What laws? Any rule or law written by human beings no matter who they are, or for which purpose (being other than that which G-d condones).

Crabb is saying that believers stop acting and living as believers when the pursuit of happiness and joy becomes the purpose of our relationship with G-d. When obedience is difficult, many stop believing. Many make that short journey from faith to unbelief when life is rough, because they equate happiness with worship. So they will no longer obey His commands when there is no physical reward.

Larry Crabb (of Marriages Restored) develops the thesis that there is so close a relationship between happiness in service to G-d and the heresy in which happiness becomes the reason to serve G-d that many find it difficult to continue to walk in faith when faced with unhappiness. The real test of faith is obedience when there is no reward.

Many will happily live with their spouse as long as the good times roll. When problems arise, some may endure for a time, but as long as they look for meaning and happiness from without they will eventually fail. This not to say that real meaning and happiness can come from a relationship with G-d (it can and does), but happiness most assuredly MUST NOT come from someone else (even a husband or lover) other than G0d. So, the real test of faith is to obey no matter the circumstances.

We must rather hope in Christ when life makes no sense, when sin does a better job of relieving emptiness than righteous living. We must write checks on the account of faith. Our hope must be fixed on Yeshua, and the hope his presence brings, not on satisfied desire in this life.

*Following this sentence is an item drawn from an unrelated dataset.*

First-principles data

crystal & case & functional & remark & overall reaction energy per atom removed [eV] \\
\hline
fluorine-terminated m-ZrO₂(1̄11) with a F surface density of 18.0 nm⁻² & reaction Zr* + 4 F* + 2 SiCl4(g) → Zr vacancy + ZrF2Cl2(g) + 2 SiFCl3(g) at a top Zr atom (originally bonded to already come out onto the surface, 6.4 Å from its site, and has 6 F), rebuilt surface structure, A_cell = 1.33 nm² & HSE06-D3(BJ)//r²SCAN+rVV10 & r2SCAN+rVV10 missed its lab check on which materials etch; the surface has many rebuilt forms, and lower ones may exist; the surface is metastable, as it has a lower form & 1.88 \\
LaF3(0001) & reaction La* + 3 F* + 2 iPrOH(g) → La vacancy + LaF(OiPr)2(g) + 2 HF(g) at a top La atom (originally bonded to 9 F), 1.33 nm² cell & RPBE//r²SCAN+rVV10 & r2SCAN+rVV10 missed its lab check on which materials etch & 4.44 \\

When two believers are married their meaning and happiness, joy and passion for life should come from living for Maschiach. And, even if these are absent, which is a test of true faith, they will continue to serve the L-rd. Iyov (Job) wrote “though he slay me, yet will I trust in him: but I will maintain mine own ways before him” (13:15). This is how we should live. This is how we should maintain our relationships with men and women in our lives. To live only to fulfill His purpose is the only way to live.

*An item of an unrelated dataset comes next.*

[BLYP] silver: second-order elastic constant C44 = 25.00 GPa, ħω_p (directional average) = 8.803 eV, direction-averaged ρλ = 9.035 10⁻¹⁶ Ω m², Hill-averaged Poisson ratio = 0.384, aggregate compressional wave velocity VP = 3.139 km/s, transverse acoustic velocity vT in polycrystalline form = 1.364 km/s [measured: C44 46.1 GPa (single crystal), plasma energy 9 eV, Poisson's ratio 0.38 (bulk), longitudinal speed of sound 3.6 km/s (isotropic), transverse speed of sound 1.677 km/s (298 K)]
[PET-OMAD-S (machine-learned potential)] TiNbC2 in P4/mmm: second-order elastic constant C44 = 125.3 GPa, Hill-averaged Poisson ratio = 0.242, aggregate compressional wave velocity VP = 8.479 km/s, transverse acoustic velocity vT in polycrystalline form = 4.944 km/s, Debye temperature ΘD from the average sound velocity = 745.9 K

Ultimately, when we base our relationship on the experience of happiness, joy, passion, and so on, these will fail. And in the end the only reason to do so is because of , selfishness which conflates the reward of that relationship with the purpose of the relationship. Marriage is not meant to make us happy, marriage is meant to make us holy. Holiness in service to G-d will make us happy, but happiness is not the goal of service to Adonai.